I haven't read the paper but did they take different oxygen levels (percentages) in the Cretaceous into account for Ignition thresholds? I seem to remember reading somewhere that the percentage of Oxygen present in the atmosphere was higher in the Cretaceous.
Frank Bliss
MS Biostratigraphy
Weston, Wyoming
On Sep 20, 2004, at 1:33 PM, Tommy Tyrberg wrote:

An interesting paper I don't think have been mentioned on the DML before:

Durda, D. D. & Kring, D. A. 2004. Ignition threshold for impact-generated fires. Journal of Geophysical Research 109 E08004.

They study three energy levels 51 kWm-2 for 2 minutes (ignites wood under any circumstances), 20 kWm-2 for 20 minutes (ignites wood in the presence of an ignition source) and 28 kWm-2 for 1 minute (ignites foliage, rotten wood and dry litter, which would provide an ignition source). Calculates that the threshold for continent-wide and world-wide ignition of woody material equates to c. 10^15 and 10^16 kilograms of ejecta respectively, which implies crater diameters of c. 85 and 135 km respectively.

This means that Chicxulub is the only Phanerozoic crater certainly in the "worldwide" category, though the Bedout Structure would probably also qualify if it is really an impact crater. Definitely "continent-wide" impacts would include at least Manicougan, Popigai and Chesapeake Bay.

An interesting feature is that in most cases the effects in the antipodal area are worse than near the impact (the ejecta landing there have much more energy). Anybody know where the antipodal points of Popigai and Chesapeake Bay were in the Eocene?

India and environs must have been very badly hit by Chicxulub. Might explain why there are no land vertebrates with definitely Mesozoic antecedents on Madagascar, while New Zealand which was almost completely flooded in the Oligocene still has two (Sphenodon and Leiopelma).

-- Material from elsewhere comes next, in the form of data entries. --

Calculated properties

compound; symmetry; system; expt.; theory; remark; result
gupeiite (triiron silicide); -; Ru_Si, 1 out of 8; -; PET-OMat-S (machine-learned potential); -; energy of substitution 2.1 eV
AuAgPt8; P2/m, no. 10; -; -; DFT (PBEsol); -; mean atomic volume 15 Å³ per atom
MgO2; Pa-3; -; MgO2 (Pa-3): optical gap = 4.41 eV (nanostructure, UV-Vis absorption); HSE06 hybrid DFT; -; "calculated largest energy gap near the Fermi level 6.356 eV; calculated gap between the highest occupied and lowest unoccupied levels 6.356 eV"
Al2YLa (110) surface; P4/mmm, no. 123; film 10.3 angstroms in thickness; -; r2SCAN+rVV10; -; work function 3.0 eV
NbLaBa2O6; C2/m, no. 12; In_Nb, 1 out of 4; -; r2SCAN meta-GGA; -; "total spin magnetic moment of the cell 2 μB; largest atomic spin magnetic moment 0.237 μB"
HfK2HF5; Amm2, no. 38; -; -; r2SCAN meta-GGA; -; bulk modulus B 60 GPa
La4Pt3Cu; Pmm2; -; -; HSE03; -; density of states within about 0.4 eV of the Fermi energy 0.711 states/eV per atom
Rb (elemental rubidium); I4/mmm, no. 139; (001) facet, film 5.3 angstroms in thickness; -; MACE-MPA-0 (machine-learned potential); doubtful; surface energy 0.0 J m-2
Pt2IrNb3; P4/mmm, no. 123; -; -; r2SCAN-L; -; density of states within about 0.2 eV of the Fermi energy 0.679 states/eV per atom
AlAg2KF6; R-3, no. 148; Cs_K, 1 out of 4; -; HSE06 hybrid DFT; -; "calculated largest energy gap near the Fermi level 4.536 eV; calculated gap between the highest occupied and lowest unoccupied levels 4.536 eV"
Al2CuNi2 (11-20) surface; P3m1, no. 156; film 4.0 angstroms in thickness; -; HSE06 hybrid DFT; doubtful: it includes the strain energy of another functional's geometry; surface energy 1.6 J m-2
LiCsSeO4; F-43m, no. 216; V_Se (q = 0), vs. pure elements, 56 atoms/cell; -; PET-OMat-S+D3(BJ) (machine-learned potential); doubtful: the cell's symmetry or starting geometry may have kept it from a lower structure; ΔE_f 11.2 eV
Ga3Al3N5P; Pm; neutral N vacancy (site 5 of 5), 24-atom cell, from the pure elements; -; HSE06 hybrid DFT; doubtful: it includes the strain energy of another functional's geometry; ΔE_f 4.2 eV
PdCoP (100) surface; P4/nmm, no. 129; film 5.3 angstroms in thickness; -; TM; -; density of states within about 0.2 eV of the Fermi energy 0.570 states/eV per atom
Ba2Sr8Mg; P4/mmm; neutral Ba vacancy, 33-atom cell, from the pure elements; -; HSE06 hybrid DFT; doubtful: it includes the strain energy of another functional's geometry; ΔE_f 1.0 eV
InAgScY; F-43m, no. 216; In_Ag (q = 0), cell size N_atoms = 32; -; optB88-vdW; -; density of states within about 0.4 eV of the Fermi energy 0.864 states/eV per atom
RuWV; -; film, in (100) orientation,, ~8 Å thick, outermost Ru replaced by Ni; -; r2SCAN meta-GGA; -; density of states within about 0.2 eV of the Fermi energy 0.925 states/eV per atom
W3Ta2Ti; P4/mmm, no. 123; Mo_Ta, 1 out of 8; -; PET-OMAD-S (machine-learned potential); -; energy of substitution -0.1 eV
LiNaTe (100) surface; Pnma, no. 62; film 11.4 angstroms in thickness; -; DFT-LDA; doubtful: it includes the strain energy of another functional's geometry; surface energy 0.6 J m-2
Al2ScAg3O6; C2/m, no. 12; -; -; PBEsol+D3(BJ); -; bulk modulus B 166 GPa
PtVNb6; I4/mmm, no. 139; Nb_Pt (q = 0), cell size N_atoms = 32; -; DFT (PBEsol); -; density of states within about 0.4 eV of the Fermi energy 1.003 states/eV per atom
Al4Ca (100) surface; I4/mmm, no. 139; film 6.4 angstroms in thickness; -; r2SCAN meta-GGA; -; "average nearest-neighbor distance 2.761 Å; film thickness measured between the outermost atomic centers 4.713 Å; minimum atomic pair distance r_min 2.579 Å"
Sn2Ta (0001) surface; P6422, no. 181; film 7.4 angstroms in thickness; -; DFT (PBEsol); -; calculated energy gap 0.0 eV
CaSrBa2; R3m, no. 160; -; -; r2SCAN+SOC; -; calculated energy gap 0.0 eV
Pd2Ca3; R-3, no. 148; Ca_Pd (q = 0), Pd-rich limit, 30-atom supercell; -; PET-MAD-S 1.6 (machine-learned potential); -; ΔE_f 3.9 eV
Au3V; Pmmn, no. 59; W_V, 1 out of 8; -; r2SCAN meta-GGA; doubtful: it includes the strain energy of another functional's geometry; energy of substitution 2.3 eV
Au5Sn; R32; Pb substituting for Au (next to 9 Au and 3 Sn), 1 in 20; -; DFT-LDA; doubtful: it includes the strain energy of another functional's geometry; energy of substitution 0.6 eV
Zn2AgHf2; P4/mbm, no. 127; N_i (q = 0), cell size N_atoms = 30; -; DFT-LDA; -; density of states within about 0.4 eV of the Fermi energy 0.575 states/eV per atom
PdPtFe5Mn; Amm2, no. 38; -; -; DFT (PBEsol); -; "lattice parameter a 3.097 Å; unit cell dimension b 8.124 Å; cell parameter along the c axis 8.031 Å"
Co3Sc2Si; P63/mmc, no. 194; -; -; PBEsol+DMFT; -; "largest local d moment surviving at long times in the paramagnet 0.153 μB; maximum instantaneous local moment of a d shell 1.421 μB; quasiparticle mass enhancement factor m*/m_b 1.327"
ZrIn2F6; C2/m, no. 12; -; -; DFT (PBEsol); doubtful: it relaxed to a cell whose proportions differ from the given one's by over 8%; "transverse sound velocity v_t of the polycrystalline aggregate 1.323 km/s; elastic Debye temperature θ_D 164.4 K"
hexagonal tantalum heminitride (11-20) surface; P-31m, no. 162; film 7.9 angstroms in thickness; -; HSE06 hybrid DFT; doubtful: it includes the strain energy of another functional's geometry; surface energy 3.5 J m-2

They do not address the direct effect on animals, but even the lowest studied energy level would generate temperatures close to 500 degrees centigrade on an exposed surface and certainly kill any unprotected animal quite quickly. Incidentally this implies that there is probably a rather wide range of irradiation that would kill unprotected animals but not ignite tree trunks, so treeholes might work as protection for small animals.
Neither is there any discussion of the effect of heavy cloud or snow which would certainly give some protection (in the case of snow probably a lot because of its very high albedo and thermal inertia).